Our model of choice is the Generalized Additive Mixed Model (GAMM) (Wood 2017), in which the conditional expected value of a normally distributed response, Y, is modelled as a linear combination of random effects and smooth functions of fixed effects:
E(Y│X) = β0 +f1(X1) + ... + fp(Xp) + β1Z1 + ... + βqZq,
where X1, …, Xp are the fixed effects, f1, …, fp are unknown smooth functions estimated using ten thin plate regression splines via restricted maximum likelihood (REML) and Z1, …, Zq are the random effects. We used the function gamm in the R-package mgcv (Wood 2017) to fit the model with depth as a categorical variable, depth-wise temperature and depth-wise day of the year as smoothed fixed effects and year as a random effect (shared by all observations of a given year, avoiding the oversaturation of the model with a large number of year and parameter interactions). GAMMs, we think, are good models for this kind of nonlinear data as they keep a balance between flexibility and interpretability, where we especially consider the later are desirable feature. The analyses below reflect, the from our opinion best models, and in the supplement further details about the models and alternative modelling approaches are provided. Additionally, experimentation revealed that making other distributional assumptions together with other link functions in the above modelling framework yields worse predictions.
Two separate analyses supporting each other were performed for the daily mean data. The first analysis, named as the Raw values model, was conducted with the original, untransformed data, depicted in Fig. 4, as the response variable, Y, was used to study temporal changes and dynamical features of chl-a concentrations in seawater during the season. The second, the Difference-day model, was used instead of the daily differences of the original values as the response. The first analysis was included due to its capability to accurately infer the effect of temperature on chl-a concentrations in seawater, which gave us valuable insight on the temporal differences of microalgae dynamics between years. The second analysis, while more difficult to interpret due to the modelling of differences instead of the raw values, was included from the viewpoint of local prediction. Namely, unlike the Raw values model, the Difference-day model allowed for aligning the predicted chl-a concentrations with the true observed values in a local time frame (see the Results section for a more detailed explanation). However, in order to compare the two models’ capabilities, we still considered prediction also with the Raw values model. Note that, whereas the GAMM-model itself already allows capturing the trend and large-scale behaviour of the response variable in time through the smoothed day of the year predictor, the difference-day model further takes the time dependency in the data into account through the differenced values.
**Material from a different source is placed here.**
0.1511, 0.5981, 0.3109], ["O", 0.6837, 0.2273, 0.6472], ["O", 0.0775, 0.6507, 0.2687], ["N", 0.8024, 0.3994, 0.398], ["O", 0.9442, 0.8355, 0.27], ["Al", 0.0649, 0.9851, 0.2844], ["N", 0.4173, 0.9413, 0.3291], ["N", 0.664, 0.4804, 0.5456], ["O", 0.0758, 0.1268, 0.3138], ["O", 0.7294, 0.9215, 0.4487], ["Hf", 0.7264, 0.9081, 0.6629], ["Hf", 0.858, 0.1953, 0.8264], ["O", 0.6412, 0.7335, 0.631], ["O", 0.3897, 0.8682, 0.7633], ["N", 0.6134, 0.1037, 0.4041], ["O", 0.1487, 0.7705, 0.7187], ["O", 0.224, 0.7111, 0.3637], ["Al", 0.1471, 0.1431, 0.5551], ["N", 0.6119, 0.4575, 0.6529], ["O", 0.2362, 0.6475, 0.8079], ["Hf", 0.1985, 0.902, 0.4949], ["Hf", 0.4255, 0.8625, 0.6751], ["N", 0.2344, 0.3995, 0.6888], ["O", 0.6269, 0.6696, 0.8499], ["O", 0.8727, 0.6105, 0.463], ["Al", 0.0315, 0.0214, 0.6623], ["O", 0.3015, 0.2495, 0.3702], ["Hf", 0.1467, 0.5843, 0.5117], ["Hf", 0.5424, 0.4804, 0.8106], ["N", 0.542, 0.6933, 0.3279], ["O", 0.58, 0.8579, 0.8084], ["O", 0.655, 0.1309, 0.8389], ["Hf", 0.9943, 0.5737, 0.4129], ["N", 0.4877, 0.7885, 0.4137], ["O", 0.8342, 0.1196, 0.8972], ["Hf", 0.589, 0.9649, 0.4564], ["Hf", 0.2882, 0.2109, 0.2943], ["O", 0.7673, 0.164, 0.7535], ["Al", 0.694, 0.443, 0.3583], ["Hf", 0.9386, 0.6765, 0.2903], ["Hf", 0.5627, 0.13, 0.3318], ["O", 0.8504, 0.6509, 0.6156], ["Hf", 0.0022, 0.6145, 0.6851], ["Hf", 0.5287, 0.2961, 0.7059], ["Al", 0.8492, 0.685, 0.4065], ["O", 0.8647, 0.783, 0.8186], ["O", 0.1909, 0.4819, 0.5802], ["O", 0.4958, 0.2918, 0.8476], ["Al", 0.5221, 0.1385, 0.507], ["Al", 0.3863, 0.5315, 0.317], ["Hf", 0.4122, 0.6983, 0.7855], ["N", 0.2308, 0.4441, 0.4824], ["N", 0.5463, 0.6272, 0.4733], ["Hf", 0.0236, 0.2827, 0.4714], ["O", 0.1509, 0.9829, 0.654], ["O", 0.0284, 0.4729, 0.3473], ["N", 0.5014, 0.1485, 0.7652], ["Hf", 0.5898, 0.474, 0.4686], ["O", 0.158, 0.0999, 0.2315], ["N", 0.9471, 0.2852, 0.5492], ["N", 0.9871, 0.7105, 0.3671], ["N", 0.6018, 0.9576, 0.6973], ["Al", 0.2736, 0.3502, 0.4181], ["O", 0.4401, 0.528, 0.577], ["O", 0.7147, 0.486, 0.8369], ["Hf", 0.2884, 0.5657, 0.6498], ["Hf", 0.6553, 0.2936, 0.8191], ["O", 0.0129, 0.5687, 0.5591], ["O", 0.1348, 0.5775, 0.6549], ["O", 0.3885, 0.6863, 0.7087], ["H", 0.071, 0.1441, 0.3506], ["H", 0.3753, 0.0798, 0.2658], ["H", 0.601, 0.713, 0.2967], ["H", 0.1161, 0.1376, 0.2134], ["H", 0.3786, 0.9765, 0.8775], ["H", 0.6825, 0.6711, 0.8771], ["H", 0.2415, 0.9591, 0.8854], ["H", 0.7466, 0.0819, 0.9069]]}, "definitions": "The barrier for holes is the channel's valence edge less the insulator's, and that for electrons is the insulator's conduction edge less the channel's. By our own rule, the glass's valence edge passes over one filled level for every 20 anions, which in oxides usually puts it 0.2 to 0.7 eV under the highest, and with nitrogen can put it further. Its conduction edge passes over up to as many empty levels that are spread over fewer than ten atoms.", "run_times": ["r²SCAN and HSE06 on the channel in our DFT code, 2 runs (3 to 12 atoms): 17 to 235 s each on 16 vCPUs (AMD EPYC, Intel Xeon).", "melt, quench and vibrations of the glass with PET-MAD, 6 runs (107 atoms): 2,194 to 2,642 s each on 4 vCPUs (AMD EPYC).", "r²SCAN relaxation of the glass in our DFT code, 6 runs (107 atoms): 105 to 337 s each on 16 vCPUs (AMD EPYC, Intel Xeon).", "levels of the glass in our DFT code, once with HSE06 and twice with dielectric-dependent PBE0, 6 runs (107 atoms): 525 to 742 s each on 16 vCPUs (AMD EPYC, Intel Xeon).", "melt and quench of the film with PET-MAD, 16 runs (160 atoms): 1,606 to 3,348 s each on 4 vCPUs (AMD EPYC, Intel Xeon).", "relaxation of the sheet on the film with PET-MAD and D3, 16 runs (196 atoms): 418 to 802 s each on 4 vCPUs (AMD EPYC, Intel Xeon).", "r²SCAN+rVV10 relaxation of the stack in our DFT code, 16 runs (196 atoms): 125 to 817 s each on 16 vCPUs (AMD EPYC, Intel Xeon)."]}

The prediction study was conducted in a moving-window fashion. First, “training data” comprising of the measurements for the years 2011-2018 along with first 25 measurement days of the year 2019 were formed, as the latter set of data was needed to estimate the effect of the year 2019. These data were then used to fit the GAMM model described above, and the fitted model was then used to predict chl-a for the next 10 days of 2019 using the true air temperature data of the days obtained from Vaisala weather station. To make the predictions, the index required a forecast of the sea surface air temperature for the prediction period, which we obtained from Norwegian online weather services (https://www.yr.no/) (note that this “prediction using predicted values” naturally accumulates more error in the results than would be the case if the predictor values were fully accurate). Next, the days 26-35 were appended to the training data, and the process was repeated, which again predicted the next 10 days of 2019. This cycle was continued for a total of 18 times until the end of the measurement period of the year 2019.